NC School for the Deaf director has been fired

RALEIGH

Janet McDaniel, who has run the school since April 2008 as interim and then permanent director, was "separated" Tuesday from state government, Department of Health and Human Services spokeswoman Renee McCoy told The Associated Press. She had been suspended with pay since mid-July while a team examined allegations made by the advocacy group Disability Rights North Carolina.

McDaniel was let go "based on the preliminary findings of the investigation," McCoy said, but couldn't immediately comment further, in part because the report was still being finalized. A message left at a phone number listed for McDaniel wasn't immediately returned.

Disability Rights wrote its own report detailing allegations that teachers or staff assaulted two students, used excessive force with a third and entered the girls' dormitory at inappropriate times.

McCoy said the team's findings should be out by next week. She couldn't comment on whether the group's allegations were accurate. Some information will be confidential because it involves personnel and students at the day and residential school of nearly 100 students in grades K-12. The new school year begins Monday.

The team, which included HHS leaders, a former principal, a state educator and child psychologist, has interviewed as many as 30 people.

"Every single allegation was taken very seriously," McCoy said. "We feel that at the end of the investigation there will be a number of things that will be improved" at the school, she added.

Disability Rights North Carolina had called for McDaniel's removal in its report because it said she "permits and perpetuates acts of abuse by failing to take swift and decisive action to protect students."

Vicki Smith, executive director of Disability Rights, said the firing shows HHS is serious about responding to the allegations.

"It does look like that they came to the conclusion that we did," she said.

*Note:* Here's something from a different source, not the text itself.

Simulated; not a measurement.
{"material": "amorphous Zn₆₇Ga₁₇Hf₁₆ oxide", "family": "amorphous oxide semiconductors", "design": {"base": "Zn", "second": "Ga", "second_percent": 17, "third": "Hf", "third_percent": 16, "fourth": null, "fourth_percent": 0}, "nominal_atomic_percent": {"Ga": 7.57, "Hf": 7.13, "O": 55.46, "Zn": 29.84}, "method": "One cell of this glass, which learned potentials quenched from the melt and DFT then relaxed. One cell's values scatter about the glass's. Springs kept the hot anions from pairing. So fast a quench leaves more disorder than a real glass has, and the composition may really crystallise or unmix. VASP then calculated the cells in r²SCAN+rVV10 at one k-point, without spin. A cell counts as relaxed if no force is over 0.15 eV/Å. A learned potential proposes how the ions follow a strain or a field, and directions in which it slides are pinned. That can leave one cell's modulus a fifth too high. The moduli are Voigt's averages, an upper bound. Neighbours are counted within 1.32 times the cation's usual distance to its three nearest anions, and their means are over the cations. The mean bond length averages each kind of bond's median. The formation energy is from the elements' crystals and molecules, whose runs had their own cutoff and k-meshes, with no correction. The electrons' responses are plain r²SCAN's. The spectrum is of independent electrons on a finer mesh, with the empty bands raised by HSE06's shift. Tauc's line is fitted where α is 30,000 to 200,000 per cm, and no gap is given where it ends well below the cells' lowest transitions. The index is at 633 nm, from ε∞ in a finite field, with that spectrum's dispersion.", "check_against_measurements": {"summary": "Against measurements on dense films and bulk glasses of oxides and oxynitrides, this method's mean error, and its root-mean-square error in a change, were: density 1% low and 5% (45 cases); Young's modulus 18% low and 21% (29 cases); index 1% high and 3% (34 cases); dielectric constant κ 3% low and 37% (76 cases); Tauc gap 13% low and 23% (31 cases, and 1 with no value). Over amorphous materials of all sorts, they were 1% high and 2% for 50 bond lengths, and 1% high and 13% for 53 coordination numbers. No formation energy or thermal conductivity was compared.", "properties": {"density": {"bar": "met", "least_change_taken_as_resolved": "12%"}, "Young's modulus": {"bar": "missed, with an error in a change of 21% (23% among films), against a bar of 11% and 64% for predicting no change", "least_change_taken_as_resolved": "26%"}, "refractive index": {"bar": "missed, with an error in a change of 4.1% among films, against a bar of 3.5% and 19% for predicting no change", "least_change_taken_as_resolved": "7%"}, "dielectric constant κ": {"bar": "missed, with an error in a change of 37% (45% among films), against a bar of 15% and 90% for predicting no change", "least_change_taken_as_resolved": "57%"}, "mean bond length": {"bar": "missed, with an error in a change of 2.7% among films, against a bar of 2% and 22% for predicting no change", "least_change_taken_as_resolved": "4%"}, "mean coordination number": {"bar": "missed, with an error in a change of 13% (15% among films), against a bar of 10% and 69% for predicting no change", "least_change_taken_as_resolved": "17%"}}}, "atoms_in_the_cell": {"Ga": 8, "Hf": 7, "O": 56, "Zn": 30}, "density_g_per_cm3": 6.378, "youngs_modulus_gpa": 111.514, "mean_coordination": 4.556, "mean_bond_length_angstrom": 1.988, "formation_energy_ev_per_atom": -2.096, "static_dielectric_constant": 14.596, "bulk_modulus_gpa": 117.913, "shear_modulus_gpa": 41.536, "hse06_gap_between_levels_at_gamma_ev": 3.249, "failures": [], "structure_from_the_learned_potential": {"cubic_cell_side_angstrom": 10.687, "positions_angstrom": {"Ga": [[8.052, 2.094, 7.353], [1.264, 1.676, 3.027], [8.472, 10.051, 9.761], [2.806, 4.902, 10.512], [3.016, 3.039, 5.221], [2.521, 1.954, 9.304], [2.965, 4.696, 2.794], [4.962, 9.344, 7.028]], "Hf": [[2.568, 7.669, 4.844], [4.688, 10.102, 10.085], [10.2, 8.246, 6.898], [9.828, 0.034, 4.829], [5.225, 6.006, 5.883], [2.377, 9.442, 1.976], [8.595, 5.003, 9.238]], "O": [[3.436, 1.418, 5.881], [9.758, 6.197, 10.339], [0.977, 1.812, 8.329], [0.905, 8.368, 8.458], [6.342, 9.234, 3.128], [4.147, 8.976, 1.208], [8.077, 1.227, 8.983], [1.626, 3.816, 6.233], [2.034, 5.84, 9.135], [8.89, 8.979, 5.33], [3.729, 3.081, 8.332], [4.359, 8.334, 8.878], [0.539, 9.78, 6.014], [6.641, 9.708, 10.249], [4.423, 7.085, 4.168], [4.463, 4.198, 5.13], [5.353, 1.599, 3.366], [8.305, 1.267, 3.983], [2.039, 5.696, 3.986], [1.115, 8.61, 0.581], [2.3, 3.11, 0.06], [9.637, 4.585, 4.604], [9.768, 3.589, 10.148], [1.445, 8.022, 3.119], [9.491, 6.801, 2.475], [7.394, 3.779, 2.741], [3.227, 8.978, 6.433], [7.222, 6.604, 9.625], [0.768, 7.059, 5.841], [10.521, 2.519, 2.176], [0.815, 1.36, 4.764], [2.425, 0.784, 1.929], [8.692, 3.819, 7.57], [3.085, 9.639, 3.938], [5.049, 1.32, 0.218], [9.412, 1.325, 6.406], [6.132, 7.88, 6.6], [10.537, 10.39, 2.862], [6.701, 6.473, 1.823], [10.173, 0.202, 10.265], [9.045, 6.453, 7.409], [7.879, 0.922, 1.085], [2.508, 3.012, 3.434], [6.456, 2.388, 6.534], [3.28, 6.373, 6.551], [2.739, 0.178, 9.795], [6.938, 3.862, 10.114], [8.82, 9.084, 8.244], [4.552, 4.078, 2.131], [5.059, 0.09, 8.186], [5.809, 10.267, 5.564], [1.761, 5.234, 1.386], [4.562, 5.317, 10.387], [8.77, 8.951, 0.725], [6.982, 5.646, 4.906], [5.645, 5.387, 7.71]], "Zn": [[5.753, 3.786, 3.787], [7.03, 8.812, 4.966], [7.533, 7.65, 7.991], [10.209, 8.622, 1.997], [2.693, 7.708, 7.974], [9.772, 0.78, 1.405], [8.445, 5.099, 6.093], [8.241, 7.085, 0.653], [0.601, 5.217, 5.31], [5.325, 7.663, 2.511], [7.039, 1.838, 2.449], [4.781, 1.711, 7.227], [6.646, 1.242, 5.033], [0.658, 7.106, 9.994], [2.275, 10.6, 5.676], [1.052, 9.919, 9.677], [10.028, 1.901, 9.338], [4.031, 2.046, 1.725], [9.153, 3.073, 3.571], [0.44, 2.261, 6.561], [5.341, 3.986, 8.977], [5.313, 6.736, 9.264], [0.451, 3.728, 0.732], [6.062, 4.834, 1.006], [7.155, 9.753, 1.503], [4.822, 10.411, 3.841], [0.599, 6.289, 2.668], [6.846, 1.883, 10.363], [8.039, 5.77, 3.254], [2.647, 4.788, 7.586]]}}, "structure_relaxed_by_dft": {"cubic_cell_side_angstrom": 10.669, "positions_angstrom": {"Ga": [[8.04, 2.085, 7.326], [1.263, 1.669, 3.017], [8.457, 10.028, 9.748], [2.801, 4.908, 10.503], [3.011, 3.031, 5.214], [2.527, 1.951, 9.3], [2.967, 4.701, 2.796], [4.958, 9.33, 7.031]], "Hf": [[2.545, 7.667, 4.847], [4.678, 10.079, 10.086], [10.177, 8.227, 6.882], [9.816, 0.026, 4.8], [5.207, 6.003, 5.872], [2.352, 9.431, 1.974], [8.582, 4.992, 9.211]], "O": [[3.443, 1.405, 5.862], [9.739, 6.178, 10.325], [0.984, 1.796, 8.321], [0.897, 8.359, 8.434], [6.322, 9.231, 3.127], [4.128, 8.94, 1.204], [8.055, 1.209, 8.954], [1.623, 3.799, 6.239], [2.034, 5.841, 9.114], [8.878, 8.955, 5.305], [3.734, 3.077, 8.322], [4.356, 8.329, 8.863], [0.546, 9.745, 5.982], [6.627, 9.674, 10.237], [4.404, 7.078, 4.166], [4.455, 4.194, 5.129], [5.346, 1.607, 3.371], [8.299, 1.26, 3.966], [2.037, 5.692, 3.997], [1.117, 8.6, 0.572], [2.301, 3.11, 0.074], [9.624, 4.584, 4.575], [9.751, 3.585, 10.126], [1.411, 8.011, 3.117], [9.462, 6.791, 2.476], [7.385, 3.766, 2.705], [3.224, 8.963, 6.423], [7.215, 6.588, 9.608], [0.762, 7.037, 5.833], [10.503, 2.522, 2.164], [0.81, 1.36, 4.762], [2.436, 0.785, 1.917], [8.709, 3.801, 7.547], [3.062, 9.62, 3.93], [5.046, 1.319, 0.223], [9.395, 1.285, 6.393], [6.128, 7.862, 6.573], [10.564, 10.391, 2.844], [6.679, 6.473, 1.827], [10.158, 0.202, 10.239], [9.043, 6.428, 7.392], [7.871, 0.911, 1.069], [2.501, 3.012, 3.423], [6.444, 2.412, 6.51], [3.272, 6.366, 6.537], [2.746, 0.169, 9.789], [6.935, 3.853, 10.089], [8.801, 9.061, 8.223], [4.561, 4.073, 2.139], [5.073, 0.099, 8.194], [5.796, 10.263, 5.563], [1.749, 5.243, 1.39], [4.561, 5.317, 10.392], [8.761, 8.936, 0.736], [6.951, 5.586, 4.885], [5.629, 5.389, 7.706]], "Zn": [[5.765, 3.795, 3.797], [7.013, 8.807, 4.953], [7.515, 7.627, 7.972], [10.196, 8.602, 2.007], [2.687, 7.689, 7.974], [9.763, 0.791, 1.389], [8.432, 5.079, 6.07], [8.225, 7.069, 0.655], [0.601, 5.193, 5.321], [5.285, 7.664, 2.488], [7.016, 1.823, 2.426], [4.782, 1.706, 7.215], [6.639, 1.246, 5.017], [0.643, 7.108, 9.981], [2.269, 10.586, 5.682], [1.05, 9.911, 9.643], [10.0, 1.898, 9.312], [4.02, 2.064, 1.72], [9.138, 3.072, 3.549], [0.439, 2.242, 6.557], [5.332, 3.989, 8.972], [5.304, 6.73, 9.268], [0.443, 3.749, 0.734], [6.076, 4.813, 1.017], [7.142, 9.725, 1.506], [4.794, 10.406, 3.849], [0.58, 6.264, 2.696], [6.837, 1.878, 10.328], [8.013, 5.777, 3.249], [2.65, 4.781, 7.574]]}}, "run_times": ["melt and quench on the learned potential PET-MAD-S 1.6 (with VASP's single points, to correct its pressure), 6 runs (99 to 101 atoms): 1,683 to 4,846 s each on 16 vCPUs (AMD EPYC, Intel Xeon).", "r²SCAN+rVV10 relaxation in VASP, 6 runs (99 to 101 atoms): 973 to 2,739 s each on 16 vCPUs (AMD EPYC, Intel Xeon).", "r²SCAN response to a field in VASP, 4 runs (99 to 101 atoms): 1,202 to 2,957 s each on 16 vCPUs (AMD EPYC, Intel Xeon).", "r²SCAN+rVV10 force constants in VASP, 4 runs (99 to 101 atoms): 1,227 to 2,035 s each on 16 vCPUs (AMD EPYC, Intel Xeon).", "r²SCAN+rVV10 elastic constants in VASP, 6 runs (99 to 101 atoms): 2,062 to 4,310 s each on 16 vCPUs (AMD EPYC).", "HSE06 levels in VASP, 4 runs (99 to 101 atoms): 191 to 473 s each on 16 vCPUs (AMD EPYC, Intel Xeon).", "r²SCAN optical spectrum in VASP, 4 runs (99 to 101 atoms): 1,919 to 3,731 s each on 16 vCPUs (AMD EPYC)."]}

The group said a student reported that a teacher injured her and damaged her personal property and that she was placed in a face-down restraint position, preventing her from using her hands to communicate through sign language.

Its report also alleged a dormitory staff member pushed a student on his chest and backed him against a wall. The group also said a male dormitory director who no longer works at the school repeatedly entered the girls' high school dormitory during their scheduled shower time.

McDaniel, 49, made $97,115 per year as director. She began her state government career in 1983 and was made the school's permanent director in February. McDaniel can't challenge the dismissal through the state personnel process because the position is exempt from those appeals, McCoy said.